The results of the parametric study carried out to assess the generalization ability of the TFCV model are presented in Fig. 8. Results showed a good agreement between the TFCV model response and the expected settlement behavior of SC when subjected to embankment loading. The angle of internal friction had the highest importance (72 %), whereas the diameter of SC had the lowest importance (2 %) when compared with the other input variables. The predicted settlement decreased as the angle of internal friction of material SC and as the diameter and length of SC increased (Fig. 9). The predicted settlement increased with increasing spacing between SC and the height of the embankment.

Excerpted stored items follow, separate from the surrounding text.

LiVS2 (P-3m1)
functional: DFT-r2SCAN
ρ: 3.21 g/cm³
decomposition energy (negative if stable): -38 meV per atom
cohesive energy of the solid: 4.41 eV/atom
D(EF): 0.11 per eV per atom

MoO3 (Ima2)
functional: r2SCAN+U
ρ: 4.37 g/cm³
decomposition energy (negative if stable): 42 meV per atom
experiment: MoO3 (orthorhombic, Pnma): density = 4.692 g/cm³

GdZnSbO (P4/nmm)
functional: DFT-r2SCAN
ρ: 7.53 g/cm³
decomposition energy (negative if stable): -11 meV per atom
cohesive energy of the solid: 4.56 eV/atom

Nd2O3 (Cmc21)
functional: DFT-r2SCAN
ρ: 7.05 g/cm³
decomposition energy (negative if stable): 27 meV per atom
experiment: Nd2O3 (P-3m1): density = 7.24 g/cm³ (293 K)

Ti3W2C3N2 (I4/mmm)
functional: DFT-r2SCAN
ρ: 9.58 g/cm³
decomposition energy (negative if stable): 170 meV per atom
cohesive energy of the solid: 7.14 eV/atom
D(EF): 0.43 per eV per atom

defect chalcopyrite HgAl2S4
functional: DFT-r2SCAN
ρ: 3.99 g/cm³
decomposition energy (negative if stable): -32 meV per atom
cohesive energy of the solid: 3.77 eV/atom
experiment: density = 4.11 g/cm³ (tetragonal, chalcopyrite type, X-ray density)

Li2HgO2 (Pmm2)
functional: DFT-r2SCAN
ρ: 6.15 g/cm³
cohesive energy of the solid: 3.28 eV/atom

BiTh3N3 (P63mc)
functional: DFT-PBE
ρ: 10.60 g/cm³
decomposition energy (negative if stable): 169 meV per atom
cohesive energy of the solid: 6.66 eV/atom
D(EF): 0.16 per eV per atom

CuCrSe2 (R3m)
functional: DFT-r2SCAN
ρ: 5.95 g/cm³
decomposition energy (negative if stable): 37 meV per atom
cohesive energy of the solid: 3.69 eV/atom

LaLu(BO3)2 (R-3)
functional: DFT-r2SCAN
ρ: 5.71 g/cm³
cohesive energy of the solid: 7.08 eV/atom

EuGe2-type CaSi2 (P-3m1)
functional: DFT-r2SCAN
ρ: 2.49 g/cm³
cohesive energy of the solid: 4.22 eV/atom
D(EF): 0.159 per eV per atom
experiment: CaSi2 (C12, R-3m): density = 2.5 g/cm³

MgNiO2 (I41/amd)
functional: r2SCAN+U
ρ: 5.19 g/cm³
decomposition energy (negative if stable): -4 meV per atom

half-Heusler ScPdBi (F-43m)
functional: r2SCAN+rVV10
ρ: 8.95 g/cm³
decomposition energy (negative if stable): -140 meV per atom
cohesive energy of the solid: 4.65 eV/atom

Pb3EuSe4 (Cmmm)
functional: r2SCAN+rVV10
ρ: 7.81 g/cm³
decomposition energy (negative if stable): 8 meV per atom
cohesive energy of the solid: 3.90 eV/atom
D(EF): 0.12 per eV per atom

MnCr2O6 (P-1)
functional: r2SCAN+U
ρ: 4.99 g/cm³
decomposition energy (negative if stable): 13 meV per atom
D(EF): 0.17 per eV per atom

Tl2CoPtF6 (P4/mmm)
functional: r2SCAN+U
ρ: 8.33 g/cm³
decomposition energy (negative if stable): 172 meV per atom

FeCO3 (C2/c)
functional: r2SCAN+U
ρ: 3.93 g/cm³
decomposition energy (negative if stable): -100 meV per atom
experiment: FeCO3 (siderite, R-3c): density = 3.96 g/cm³ (specific gravity)

ZrFe2Co3 (P6/mmm)
functional: DFT-r2SCAN
ρ: 7.88 g/cm³
decomposition energy (negative if stable): 117 meV per atom
cohesive energy of the solid: 5.00 eV/atom
D(EF): 0.54 per eV per atom

LiTi5Sb3 (P63/mcm)
functional: DFT-r2SCAN
ρ: 6.30 g/cm³
decomposition energy (negative if stable): 102 meV per atom
cohesive energy of the solid: 4.10 eV/atom
D(EF): 0.47 per eV per atom

D022 VPt3 (I4/mmm)
functional: DFT-r2SCAN
ρ: 17.93 g/cm³
cohesive energy of the solid: 5.95 eV/atom
D(EF): 0.72 per eV per atom

Zn2Ni3GaO8 (R3m)
functional: DFT-r2SCAN
ρ: 6.05 g/cm³
cohesive energy of the solid: 4.44 eV/atom
D(EF): 0.086 per eV per atom

Li2FeSnO4 (C2/c)
functional: r2SCAN+U
ρ: 5.13 g/cm³
decomposition energy (negative if stable): 36 meV per atom

LuNi (Cmcm)
functional: DFT-r2SCAN
ρ: 10.54 g/cm³
cohesive energy of the solid: 4.94 eV/atom
D(EF): 0.633 per eV per atom

Tm3Pt4Ge4 (Immm)
functional: DFT-PBE
ρ: 12.86 g/cm³
decomposition energy (negative if stable): 47 meV per atom
D(EF): 0.38 per eV per atom

LiMo3Se3 (P-3)
functional: DFT-r2SCAN
ρ: 5.95 g/cm³
decomposition energy (negative if stable): 36 meV per atom
cohesive energy of the solid: 4.42 eV/atom

As2SeS (P1)
functional: rev-vdW-DF2
ρ: 4.50 g/cm³

Zr6Ni2Sn (Immm)
functional: DFT-r2SCAN
ρ: 7.12 g/cm³
decomposition energy (negative if stable): 106 meV per atom
cohesive energy of the solid: 5.48 eV/atom
D(EF): 1.21 per eV per atom

Tl2HgTe2 (Ibam)
functional: r2SCAN+rVV10
ρ: 8.17 g/cm³
decomposition energy (negative if stable): 53 meV per atom
cohesive energy of the solid: 2.32 eV/atom

Cd3Sc2Si3O12 (Ia-3d)
functional: DFT-r2SCAN
ρ: 5.14 g/cm³
decomposition energy (negative if stable): -6 meV per atom
cohesive energy of the solid: 5.70 eV/atom

CaMnGa2Ge (P4/nmm)
functional: DFT-r2SCAN
ρ: 5.24 g/cm³
decomposition energy (negative if stable): -2 meV per atom
cohesive energy of the solid: 3.44 eV/atom
D(EF): 0.18 per eV per atom

theta-TaN (P-6m2)
functional: DFT-r2SCAN
ρ: 15.03 g/cm³
cohesive energy of the solid: 7.71 eV/atom
D(EF): 0.027 per eV per atom
experiment: TaN (hexagonal, P-62m): cohesive energy = 7.8 eV per atom (atomization enthalpy at 298 K, thermochemical cycle); TaN (phase not stated): density = 14.1 g/cm³ (X-ray density)

Cs2AgBiF6 (Fm-3m)
functional: r2SCAN+rVV10
ρ: 5.78 g/cm³
cohesive energy of the solid: 3.78 eV/atom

The consistent decrease in the predicted settlement with increment in parameters (Fig. 9) and the increase with increment in another two parameters indicate a good agreement between the TFCV model and the actual settlement. Soft clay with SC shows improved settlement behavior, and soft soil properties affect the settlement behavior of soft clay (Priebe 1991, 1995). The settlement varied proportionally with spacing between SC and height of the embankment. With regard to the behavior of foundation soil, the height of the embankment varied inversely with settlement. The settlement started with small values under light load (1 to 3 m fill embankment), after which a heavy load of embankment material produced high values of settlement. This result agrees with the study carried out.

Fig. 9
figure 9

Sensitivity of tenfold cross validation model for friction internal angle of SC, spacing between SC, diameter of SC, length of SC, and high of embankment

Conclusions

In this study, two geotechnical applications were performed using ANN to simulate the settlement curve. The development of the two models TFCV and NCV was based on the use of the proposed simple input data. The input data consisted of the angle of internal friction, spacing between SC, diameter, length of SC, and height of the embankment. The other parameters were soil types and installation methods. Based on R2, MSE, and settlement quality, a significant improvement was observed in the comparison of the results of the models using variance algorithms. The trainlm algorithm gave better results than the other models. The ANN model had the lowest RMSE values for in-sample and out-of-sample forecasting. These results indicate that the nonlinear ANN model can generate a better fit than the MLR model.

The proposed TFCV model was more accurate in prediction than the NCV model. The sensitivity analysis indicates that the prediction of the settlement by the TFCV model is in agreement with the underlying physical behavior of settlement prediction based on documented prior knowledge. The properties of material on SC in this case had high relative importance (72 %) compared with the other parameters. Based on the parametric study, the TFCV model responded reasonably well to various input parameters in a manner consistent with the anticipated behavior of soft clay soil reinforced with SC in a highway embankment in the LPT2 project.